I think heroic deeds were all conceiv'd in the open air, and all free poems also....

—Walt Whitman, "Song of the Open Road"

Is this Schumpeter's creative destruction at work? SDSU told over a hundred people they no longer have jobs this week. My Web friend Tasiyagnunpa Livermont is among them. Her response to this unpleasant turn of events: an epiphany... and a roadtrip:

I've decided to follow a path that has the trappings of destiny.

Why?

Because, I've had the epiphany that I'm not a secretary (or fundraiser or other profession), I'm a storyteller.

True to that, I am following God's leading into the literal between leaf and sky place&ndashthe open road with my sidekicks and launching a place-specific sustainable living website.

We're travelling all summer, visiting real people of the prairie who are doing amazing things in sustainability at the local, grassroots, home-grown level&ndashbuilding content for the site with stories via word, pictures and video [Tasiyagnunpa Livermont, "Between Leaf and Sky Literally: Goodbye Cottage, Hello Open Road!" Between Leaf and Sky, 2011.04.11].

You are not fully American if you do not feel some tingle at the prospect of an adventure on the open road. I've waxed poetic about travelers and Walt Whitman previously on these pages, and I look forward to seeing Livermont's journal of her peripatetic summer with her two sons.

But that tingle is tinged with honest fear, the visceral twinge we feel watching someone leap off a cliff. Livermont is rummage-saling most of her stuff and setting off at the end of May for a summer under open sky, sleeping with her family every night in a tent, and hoping to find great stories, an audience, and advertisers who can cover her expenses. This leap is a gamble, a huge gamble, a risk very few of us would take.

Tip your hats, neighbors, to this brave storyteller. And Tasi, when you're in Lake County, we have a lakeside cabin for you.

Related: SDSU is cutting its parks management program.

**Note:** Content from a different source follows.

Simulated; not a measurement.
{"formula": "K2Pd3S4", "space_group": "Fddd", "property": "phonon spectrum", "method": {"name": "harmonic phonons by finite displacements in r²SCAN", "program": "The DFT code for the forces and phonopy 4.13 for the interpolation, with our own scripts for the force constants and sums", "known_error": "In our tests of r²SCAN on insulators without moments, the highest optical frequency at Γ, without any longitudinal shift, was typically 1.3% from the measured one (91 crystals) and the entropy at 298 K 1.2% (62), with nine in ten within about 6 and 4%, but one soft polar mode was 30% too low."}, "notes": ["The force constants are from frozen waves at 5 distinct wavevectors, on a superlattice that is at least 12 Å across.", "The LO–TO splitting is from Born charges and ε∞ found by perturbation theory with r²SCAN.", "The sums over the modes are given whether or not the crystal survives to each temperature, and leave out anharmonicity and thermal expansion.", "An instability between the calculated wavevectors could be missed, as could a weak one to a uniform strain.", "The Debye temperature is that of a Debye spectrum with the same mean frequency, and can lie far from the usual one, which rests on the sound waves.", "The dispersion's lines are in the reciprocal axes of the conventional cell, and run from Γ up to the wave that doubles the primitive cell. A point with * is interpolated, which is least sure for the lowest branches, and can make a real mode imaginary. At ζ = 0 the longitudinal modes have their shift for that direction.", "Wavevectors q are in the reciprocal axes of the conventional cell. After ≡ comes the shortest equivalent one.", "The remaining notes are on the crystal's structure and ground state.", "The gap in r²SCAN is typically 20 to 30% too narrow, by our tests."], "structure": {"origin_choice": 2, "cell": {"a": 6.12, "b": 10.704, "c": 25.839}, "sites": [["K", "16g", 0.125, 0.125, 0.5467], ["Pd", "8a", 0.125, 0.125, 0.125], ["Pd", "16g", 0.125, 0.125, 0.3742], ["S", "32h", 0.1192, 0.2912, 0.0651]], "relaxed_in": "r²SCAN", "starting_structure": "a calculated one from the Materials Project"}, "values": {"has_imaginary_modes": false, "highest_frequency_cm-1": 359, "optical_frequencies_at_gamma_cm-1": [26, 27, 45, 63, 64, 65, 69, 72, 78, 85, 85, 87, 95, 95, 96, 112, 117, 127, 128, 128, 129, 147, 147, 147, 148, 194, 196, 235, 236, 237, 238, 249, 250, 252, 254, 276, 276, 276, 279, 284, 285, 288, 294, 295, 296, 299, 303, 315, 320, 356, 359], "frequencies_at_zone_boundary_cm-1": {"q = (0, 0, 1)": [17, 17, 19, 19, 32, 32, 63, 63, 68, 68, 75, 75, 85, 85, 95, 95, 100, 100, 118, 118, 127, 127, 129, 129, 147, 147, 147, 147, 195, 195, 236, 236, 237, 237, 249, 249, 253, 253, 276, 276, 278, 278, 285, 285, 295, 295, 297, 297, 302, 302, 318, 318, 358, 358], "q = (1/2, 1/2, 1/2)": [34, 35, 52, 57, 62, 64, 66, 66, 71, 71, 78, 81, 84, 90, 93, 99, 103, 106, 108, 109, 111, 112, 112, 113, 114, 114, 119, 121, 172, 173, 240, 241, 247, 249, 251, 253, 254, 254, 287, 287, 290, 291, 291, 292, 295, 295, 296, 301, 301, 302, 332, 332, 342, 345], "q = (0, 1, 0)": [37, 37, 56, 56, 64, 64, 69, 69, 70, 70, 77, 77, 79, 79, 98, 98, 104, 104, 110, 110, 111, 111, 112, 112, 114, 114, 122, 122, 171, 171, 242, 242, 247, 247, 249, 249, 255, 255, 288, 288, 288, 288, 295, 295, 295, 295, 299, 299, 302, 302, 331, 331, 344, 344], "q = (1, 0, 0) ≡ (0, 1, 1)": [37, 37, 55, 55, 66, 66, 68, 68, 70, 70, 75, 75, 78, 78, 103, 103, 104, 104, 109, 109, 111, 111, 112, 112, 114, 114, 121, 121, 171, 171, 242, 242, 248, 248, 249, 249, 255, 255, 288, 288, 288, 288, 295, 295, 296, 296, 297, 297, 302, 302, 331, 331, 344, 344]}, "dispersion_cm-1": {"(ζ, 0, 0)": {"ζ = 0": [0, 0, 0, 26, 27, 45, 63, 64, 65, 69, 72, 85, 85, 87, 95, 95, 96, 100, 112, 117, 127, 128, 128, 129, 147, 147, 147, 148, 194, 196, 235, 236, 237, 238, 249, 250, 252, 254, 276, 276, 276, 279, 285, 285, 287, 294, 296, 299, 303, 303, 315, 320, 356, 359], "ζ = 1/2*": [37, 43, 45, 52, 62, 64, 66, 68, 77, 77, 78, 80, 83, 83, 86, 89, 96, 98, 106, 108, 110, 110, 113, 114, 117, 120, 139, 140, 164, 165, 242, 244, 244, 245, 252, 252, 255, 255, 289, 289, 290, 291, 292, 293, 294, 294, 296, 299, 300, 302, 331, 333, 341, 347], "ζ = 1": [37, 37, 55, 55, 66, 66, 68, 68, 70, 70, 75, 75, 78, 78, 103, 103, 104, 104, 109, 109, 111, 111, 112, 112, 114, 114, 121, 121, 171, 171, 242, 242, 248, 248, 249, 249, 255, 255, 288, 288, 288, 288, 295, 295, 296, 296, 297, 297, 302, 302, 331, 331, 344, 344]}, "(0, ζ, 0)": {"ζ = 0": [0, 0, 0, 26, 27, 45, 63, 64, 65, 70, 78, 85, 85, 87, 93, 95, 95, 96, 112, 117, 127, 128, 128, 129, 147, 147, 147, 148, 194, 196, 235, 236, 237, 238, 249, 250, 252, 254, 276, 276, 276, 279, 284, 285, 287, 295, 296, 299, 303, 303, 315, 320, 356, 359], "ζ = 1/2*": [21, 23, 34, 35, 55, 57, 64, 66, 66, 70, 75, 79, 89, 89, 91, 91, 98, 98, 109, 109, 112, 115, 123, 124, 135, 135, 141, 141, 180, 182, 239, 240, 240, 242, 250, 250, 253, 255, 281, 282, 287, 287, 287, 288, 290, 295, 298, 299, 301, 303, 320, 325, 350, 355], "ζ = 1": [37, 37, 56, 56, 64, 64, 69, 69, 70, 70, 77, 77, 79, 79, 98, 98, 104, 104, 110, 110, 111, 111, 112, 112, 114, 114, 122, 122, 171, 171, 242, 242, 247, 247, 249, 249, 255, 255, 288, 288, 288, 288, 295, 295, 295, 295, 299, 299, 302, 302, 331, 331, 344, 344]}, "(0, 0, ζ)": {"ζ = 0": [0, 0, 0, 26, 27, 45, 63, 64, 65, 69, 72, 78, 85, 85, 95, 95, 96, 110, 112, 117, 127, 128, 128, 129, 147, 147, 147, 148, 194, 196, 235, 236, 237, 238, 249, 250, 252, 254, 276, 276, 277, 279, 284, 285, 294, 295, 296, 299, 301, 303, 315, 320, 356, 359], "ζ = 1/2*": [9, 10, 17, 24, 25, 42, 62, 64, 65, 70, 72, 77, 85, 85, 95, 95, 97, 106, 116, 117, 127, 127, 128, 129, 147, 147, 147, 148, 194, 196, 235, 236, 237, 237, 249, 249, 252, 254, 276, 276, 278, 279, 284, 285, 294, 295, 295, 299, 301, 302, 316, 320, 357, 358], "ζ = 1": [17, 17, 19, 19, 32, 32, 63, 63, 68, 68, 75, 75, 85, 85, 95, 95, 100, 100, 118, 118, 127, 127, 129, 129, 147, 147, 147, 147, 195, 195, 236, 236, 237, 237, 249, 249, 253, 253, 276, 276, 278, 278, 285, 285, 295, 295, 297, 297, 302, 302, 318, 318, 358, 358]}}, "density_of_states": {"bin_width_cm-1": 20, "percent_of_modes": [1, 4, 3, 13, 12, 11, 6, 2, 2, 1, 0, 2, 13, 1, 18, 4, 3, 4]}, "mean_frequency_cm-1": 179, "mean_frequency_by_element_cm-1": {"K": 83, "Pd": 148, "S": 249}, "debye_temperature_of_the_mean_frequency_K": 342, "widest_gap_cm-1": 39, "branch_groups": [{"branches": 30, "range_cm-1": [0, 196], "kinetic_energy_percent": {"Pd": 44, "K": 40, "S": 16}}, {"branches": 8, "range_cm-1": [235, 257], "kinetic_energy_percent": {"S": 80, "Pd": 20}}, {"branches": 12, "range_cm-1": [275, 303], "kinetic_energy_percent": {"S": 78, "Pd": 22}}, {"branches": 4, "range_cm-1": [315, 359], "kinetic_energy_percent": {"S": 87, "Pd": 13}}], "zero_point_energy_meV_per_atom": 33.2, "vibrational_free_energy_meV_per_atom": {"50 K": 32, "100 K": 27, "200 K": 7, "298 K": -25, "600 K": -163, "1000 K": -405}, "vibrational_entropy_J_per_K_mol_atoms": {"50 K": 5.3, "100 K": 13.3, "200 K": 26.0, "298 K": 34.9, "600 K": 51.6, "1000 K": 64.2}, "isochoric_heat_capacity_J_per_K_mol_atoms": {"50 K": 8.2, "100 K": 15.0, "200 K": 21.2, "298 K": 23.1, "600 K": 24.5, "1000 K": 24.8}, "isochoric_specific_heat_at_298_K_J_per_g_K": 0.395, "mean_on_site_force_constant_N_per_m": {"K": 17, "Pd": 188, "S": 130}, "rms_displacement_along_one_axis_at_298_K_Å": {"K": 0.196, "Pd": 0.132, "S": 0.143}, "rms_displacement_along_one_axis_at_0_K_Å": {"K": 0.075, "Pd": 0.042, "S": 0.055}, "rms_displacement_by_axis_at_298_K_Å": {"K": {"a": 0.21, "b": 0.208, "c": 0.167}, "Pd": {"a": 0.122, "b": 0.131, "c": 0.141}, "S": {"a": 0.141, "b": 0.149, "c": 0.139}}}, "ground_state": {"method": "r²SCAN", "program": "dft", "energy_above_hull_meV_per_atom": 0, "magnetic_order": "none"}, "notes_on_the_results": {"notes": ["The optical frequencies at Γ are without the shift of the longitudinal modes, which takes none above the highest.", "The zone's boundary is listed only where a wave doubles the cell. The softest mode there has 64% of its kinetic energy on Pd, 25% on S and 10% on K."]}, "run_times": {"this_property": ["r²SCAN single point (18 atoms, 72 k-points): 28 s on 4 vCPUs (AMD EPYC).", "r²SCAN single point, 65 runs: from 15 s (18 atoms, 72 k-points) to 61 s (36 atoms, 36 k-points) on 16 vCPUs (AMD EPYC), summing to 39 min.", "r²SCAN DFPT permittivity and Born charges with their ground state (18 atoms, 75 k-points, further k-points of its own for the field's response): 30 s on 16 vCPUs (AMD EPYC).", "phonopy, phonon spectrum and thermal properties from given force constants (18 atoms): 15 s on 4 vCPUs (Intel Xeon).", "phonopy, phonon density of states from given force constants (18 atoms): 6 s on 4 vCPUs (Intel Xeon).", "phonopy, phonon dispersion from given force constants (18 atoms): 2 s on 4 vCPUs (Intel Xeon).", "Together these used 11 vCPU-hours."]}}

Retiring park management professor Russ Stubbles says the program currently has 40 students and a 100% job placement rating. That's 40 more students who will have to leave South Dakota to get their education.

2 Comments

  1. Tasiyagnunpa 2011.04.14

    Wow, Cory! Didn't know you'd covered my launch into nomad's land, until I started seeing traffic over on my blog. :) Thanks.

    To be clear, I do not know for sure if my position was terminated or not. I, along with many other career service professionals, still do not know that.

    Unlike my fellows though who are now waiting for the ax to fall or not, I happened to make this leap days before we found all this out. Turns out I had a plan, before I knew I might need a plan.

    May definitely have to stop by Lake County one of these days. :) Take care, and I hope you enjoy my upcoming work, as much as I have enjoyed yours.

    --Tasi

    P.S. Yes, you're right this is somewhat crazy. But, as I tell my poor mother, it's well-planned crazy.

  2. caheidelberger Post author | 2011.04.14

    "well-planned crazy"—sounds like a title for a great business book!